** Task details **
Respond with nothing but the number of lines in this data that include the word "about".

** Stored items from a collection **
===

DFT (r2SCAN) gives KZr4Se8 [R-3m, rhombohedral] a bulk modulus of 21 GPa. hybrid DFT (HSE06) predicts that CdSiP2 [I-42d, tetragonal] (temperature: 300) has a HSE06 lattice thermal conductivity κ_lat in the c direction at room temperature from the phonon Boltzmann equation of 12.78 W/m·K. In experiments on it, the thermal conductivity is 13.6 W/(m K) (295 K). DFT (r2SCAN) predicts that Ba2MgCd6 [P-3m1, trigonal] has a G-modulus of 10 GPa and an elastic modulus (E) of 28 GPa. MPB, on r2SCAN+rVV10 with the gap of HSE06 gives LiTlSe [P4/nmm, tetragonal] a minimum center-to-center spacing of two waveguides at a wavelength of 1550 nm of 1265 nm. DFT (PBEsol) gives BaHgSn [P63/mmc, hexagonal] a G-modulus of 23 GPa and an elastic modulus (E) of 57 GPa. DFT (r2SCAN) predicts that LiScO2 [I41/amd, tetragonal] has a κ_ph,a (300 K, r2SCAN BTE) of 5.81 W/m·K, a phonon thermal conductivity along b at room temperature from r²SCAN Boltzmann transport calculations of 5.81 W/m·K, a lattice thermal conductivity along the c axis at room temperature (BTE, r2SCAN) of 5.25 W/m·K, a Λ_50 at room temperature (phonon BTE, r2SCAN) of 32.7 nm, a direction-averaged phonon thermal conductivity of the isotopically pure crystal at room temperature from the Boltzmann transport equation with r2SCAN of 5.65 W/m·K and a Γ_4ph/Γ_total of heat-carrying phonons at room temperature (r2SCAN, BTE) of 31.0 %. DFT (r2SCAN) predicts that Gd3GaO [Pm-3m] has a density of 8.61 g/cm³, a ΔE vs. competing phases of 55 meV/atom, a cohesion energy of 5.03 eV/atom and a D(E_F) of 0.41 per eV per atom. r2SCAN+rVV10 gives Cu6As4S9 [P1, triclinic] a G-modulus of 30 GPa and an elastic modulus (E) of 79 GPa. DFT (r2SCAN) predicts that La2Fe2Te5 [Cmc21, orthorhombic] has an E_f of -1.04 eV/atom. DFT (r2SCAN) gives InV2O5 [C2/c, monoclinic] (temperature: 300, grain: 50) a Γ_4ph/Γ_total of heat-carrying phonons at room temperature (r2SCAN, BTE) of 4.0 %, a Λ_50 at room temperature (phonon BTE, r2SCAN) of 37.9 nm and a r2SCAN lattice thermal conductivity for 50 nm grains normalized to the bulk value at room temperature of 60 %. r2SCAN+rVV10, with independent particles predicts that Zr3Zn3O [Fd-3m, cubic] has a k (film, λ = 193 nm) of 2.52 and a film refractive index at 193 nm of 1.39. DFT (r2SCAN) predicts that the (110) surface of γ-TiCu [P4/nmm] has an E_vac − E_F of 4.46 eV. r2SCAN+rVV10 gives HoSnBi [Cmcm] a bulk modulus of 65 GPa. isotropic Eliashberg theory in r2SCAN predicts that Hf3ZrO [Cm] has an isotropic Migdal–Eliashberg critical temperature of 0.6 K. DFT (r2SCAN) predicts that Zr4GaGe7 [I-4m2, tetragonal] has a density of 7.20 g/cm³, a ΔE vs. competing phases of -6 meV/atom, a cohesion energy of 5.03 eV/atom and a D(E_F) of 0.23 per eV per atom. hybrid DFT (HSE06) gives YMoN2 [P-1, triclinic] a calculated smallest direct gap of 1.09 eV. r2SCAN+rVV10 predicts that NaAuP [Cmce, orthorhombic] has a density of 6.53 g/cm³, a ΔE vs. competing phases of 32 meV/atom and a cohesion energy of 3.22 eV/atom. DFT (r2SCAN) gives koechlinite (Bi2MoO6) a r2SCAN high-frequency relative permittivity of 6.02. DFT (r2SCAN) predicts that SmRuGe [P4/nmm] has a density of 8.69 g/cm³, a ΔE vs. competing phases of 33 meV/atom and a D(E_F) of 0.71 per eV per atom. DFT (r2SCAN) predicts that TlCuZrSe3 [Cmcm] has a mean atomic volume of 24.1 Å^3/atom. evGW0 predicts that ZrNF [P21/c, monoclinic] has a calculated E_gap of 3.68 eV. DFT (r2SCAN) gives K2Au7Cd12 [P-6, hexagonal] a mean atomic volume of 22.7 Å^3/atom. DFT (r2SCAN) gives CdInCrS4 [Imma, orthorhombic] a maximum local magnetic moment of 2.79 μ_B, a spontaneous magnetization of 0.00 T and an energy gain of the FM state over the most stable alternative spin configuration of -9 meV per magnetic atom. r2SCAN+U gives Dy2MnTcO6 [P21/c, monoclinic] a mean atomic volume of 11.9 Å^3/atom.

Computed values

TM run on VPt3 in Pm-3m finished: electronic density of states near the Fermi level (within about 0.4 eV) = 0.944 states/eV per atom, spin polarization near the Fermi level = 63.56 %, maximum spin magnetic moment on a single atom = 1.433 μB [lab value: VPt3 (phase not stated): ordered moment = 1 μB (for V, 1.7 K, atomically ordered)]
GGA-PBEsol run on F6GeSr in R-3, #148, neutral V_{Ge} defect, supercell size: 32 atoms finished: avg. 1NN radial relaxation around the defect (+ outward, − inward) = -0.492 Å, greatest distance moved by any host atom = 2.184 Å
HSE run on titanium platinum nickel germanide (Ti4Pt3NiGe4) in R3m, #160, Co_{Ni} defect, 1-in-4 replacement finished: ΔE_sub = 1.08 eV
r2SCAN+rVV10 run on Ni5Se2Si, neutral V_{Se} defect in a sheet, supercell size: 32 atoms (remark: doubtful) finished: WF = 5.00 eV
HSE run on ordered In0.5Al0.5As0.25Sb0.75 in P1, #1 finished: theoretical width of the largest electronic gap close to EF = 0.773 eV, theoretical occupied-unoccupied gap = 0.773 eV
LDA+U+SOC run on 1T-Li2NiO2 finished: maximum spin magnetic moment on a single atom = 1.677 μB, maximum absolute site-resolved orbital moment m_orb = 0.222 μB
r²SCAN run on Fe4Pt2Pd2Ni in C2/m, (100) surface, 16.1 Å film finished: electronic density of states near the Fermi level (within about 0.2 eV) = 0.630 states/eV per atom, spin polarization near the Fermi level = -57.31 %, maximum spin magnetic moment on a single atom = 3.305 μB
HSE run on Ti2Pd intermetallic, (101) slab, about 12 Å thick, with bismuth in place of the outermost titanium finished: electronic density of states near the Fermi level (within about 0.2 eV) = 0.547 states/eV per atom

===

** Completed task **
3